Profit
From Infoshop OpenWiki
Profit is the unpaid labor expropriated from workers by a capitalist and distributed by various means among the capitalist class, measured in proportion to the total capital invested.
The notion of profit is closely related to that of surplus-value.
Surplus value is the unpaid labor expropriated from the working class as a whole. Surplus value is taken in proportion to the value of labor-power. In general, it is difficult to relate the concept of surplus value to single unit of capital, since the necessary labor time which determines the level of wages is socially determined according to the cost of living.
The rate of surplus value is the ratio of surplus labor to wages — the workers’ costs of production.
The rate of profit, on the other hand, is the ratio of surplus labor to necessary labor plus the value of components and materials used in production — the capitalist’s costs of production.
Because of the complexity of the labor process, the individual unit of capital must invest in purchasing means of production, so they are never able to realize the full rate of surplus value as profit. In fact, production becomes more and more socialized, the rate of profit must fall.

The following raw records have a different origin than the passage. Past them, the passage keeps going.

PET-OMAD-S (machine-learned potential) predicts that monoclinic ordered In0.5Ga0.5Sb (Cm) has a formation energy of -0.1 eV/atom.
MACE-MPA-0+D3(BJ) (machine-learned potential) gives orthorhombic ordered In0.5Al0.5N (Pmn21) a shear modulus (Hill average) of 71.68 GPa and a Young's modulus (Hill average) of 185.0 GPa.
PBEsol predicts that the (100) surface of Ga2AlNAs2 (I-4m2) (7.5 Å film) has a surface energy of 0.6 J/m2.
PET-OMAD-S (machine-learned potential) gives hexagonal SrZn3Cu2 (P6/mmm) an elastic constant C44 of 43.35 GPa, a highest zone-centre vibration of the computed cell of 218.2 cm⁻¹, an energy of mixing from SrCu5 and SrZn5 in the P6/mmm structure of -28.51 meV/atom, a Poisson's ratio (Hill average) of 0.298, a longitudinal speed of sound in a polycrystal of 4.226 km/s and a transverse speed of sound in a polycrystal of 2.268 km/s.
revPBE predicts that tetragonal B2Te5(100) surface (I4/m) (3.8 Å thick film) (remark: doubtful: the cell's symmetry or starting geometry may have kept it from a lower structure) has a work function of 5.1 eV.
PBE predicts that FeCoPd2 (Pmmm) has a density of states within about 0.4 eV of the Fermi level of 0.973 states/eV per atom, a spin polarisation near the Fermi level of -67.46 % and a largest spin moment on one atom of 3.080 μB.
PET-OMAD-S (machine-learned potential) gives rhombohedral Ta2NbN3 (R32) a transverse speed of sound in a polycrystal of 3.906 km/s and an elastic Debye temperature of 586.0 K.
PET-OMat-S (machine-learned potential) gives Ni substituting for Co in CoB (Pnma) (1 in 16) a substitution energy of 0.2 eV.
PBE predicts that tetragonal MnReNi4In2 (P4/mmm) has a volume of 14 Å³/atom.
MS2 gives Nb substituting for Ta in ZrTaCN (R3m) (under +4.5% of biaxial strain in the (0001) plane, 25% Nb) a density of states within about 0.4 eV of the Fermi level of 0.339 states/eV per atom.
rVV10 gives tetragonal niobium mononitride(110) surface (I41md) (7.1 Å thick film) an electron affinity of 3.1 eV.
r²SCAN predicts that a neutral missing I atom (v(I)) in a sheet of magnesium diiodide (iodine-rich, 36 atoms/cell) (remark: doubtful: it includes the strain energy of another functional's geometry) has a formation energy of 3.6 eV.
PET-OMat-S (machine-learned potential) gives the (101) surface of RuSn2 (I4/mcm) (4.2 Å film) a surface energy of 0.8 J/m2.
LDA predicts that the (110) surface of Mg2SSe (P4/mmm) (5.3 Å film) (remark: doubtful: it includes the strain energy of another functional's geometry) has a surface energy of 0.5 J/m2.
PBE predicts that a Ta-on-Zr substitution (Ta(Zr)) in trigonal Hf2ZrBC2 (P3m1) (substitution level 1/4) has a lattice constant a of 3.299 Å, a lattice constant c of 8.269 Å, a mean distance from the doped site to its 6 nearest neighbours of 2.317 Å and a change in volume per atom of -1.587 %.
LDA gives Ca4Te3Se (Pm-3m) a formation energy of -1.8 eV/atom.
PBE+D3 gives fluorite magnesium difluoride a highest zone-centre vibration of the computed cell of 459.9 cm⁻¹.
r²SCAN gives a Cr-on-Ni substitution (Cr(Ni)) in tetragonal nickel cobalt sulphide (I41/amd) (substitution level 1/4) a density of states within about 0.4 eV of the Fermi level of 0.477 states/eV per atom, a spin polarisation near the Fermi level of 12.31 %, a net spin moment of the cell of 2.736 μB and a largest spin moment on one atom of 2.698 μB.
LDA gives neutral Cu on the Tl site (Cu(Tl)) in tetragonal Cu2TlTe2 (I4/mmm) (25-atom supercell) a density of states within about 0.4 eV of the Fermi level of 0.365 states/eV per atom.
PET-OMAD-S (machine-learned potential) predicts that GaAl2In2Sb5 (Cm) has a formation energy of -0.1 eV/atom.
PET-OMat-S (machine-learned potential) gives rhombohedral aluminium sulphide (R-3c) a formation energy of -1.0 eV/atom. Measurements on Al2S3 (P61) find a formation enthalpy of -172.9 kcal/mol (298 K, combustion microbomb calorimetry).
PW91 gives an Al-on-Si substitution (Al(Si)) (site 2 of 2) in trigonal SnSi2Ge3 (P3m1) (substitution level 1/8) a density of states within about 0.4 eV of the Fermi level of 0.116 states/eV per atom.
PBE+D3 gives a neutral missing Ge atom (v(Ge)) in rhombohedral ordered Si1.5Ge1.5N4 (R3) (28-atom supercell) a net spin moment of the cell of 4.001 μB and a largest spin moment on one atom of 0.506 μB.
PBEsol gives a Ca-on-K substitution (Ca(K)) in alpha-potassium hydrogen fluoride (substitution level 1/8) a substitution energy of 1.0 eV.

The notion of profit pertains to the position of the individual unit of capital, and no capitalist is ever able to retain the full value of the profit they extract from the process of production — the landlord, the tax-collector, the bank, all demand their share. So too does the wholesaler and the retailer, each taking their margin as the goods pass from hand-to-hand through all the middlemen until it reaches the ultimate consumer. The workers have to support all these parasites with their surplus value; and only a small portion is retained by “their own” capitalist in the form of profit.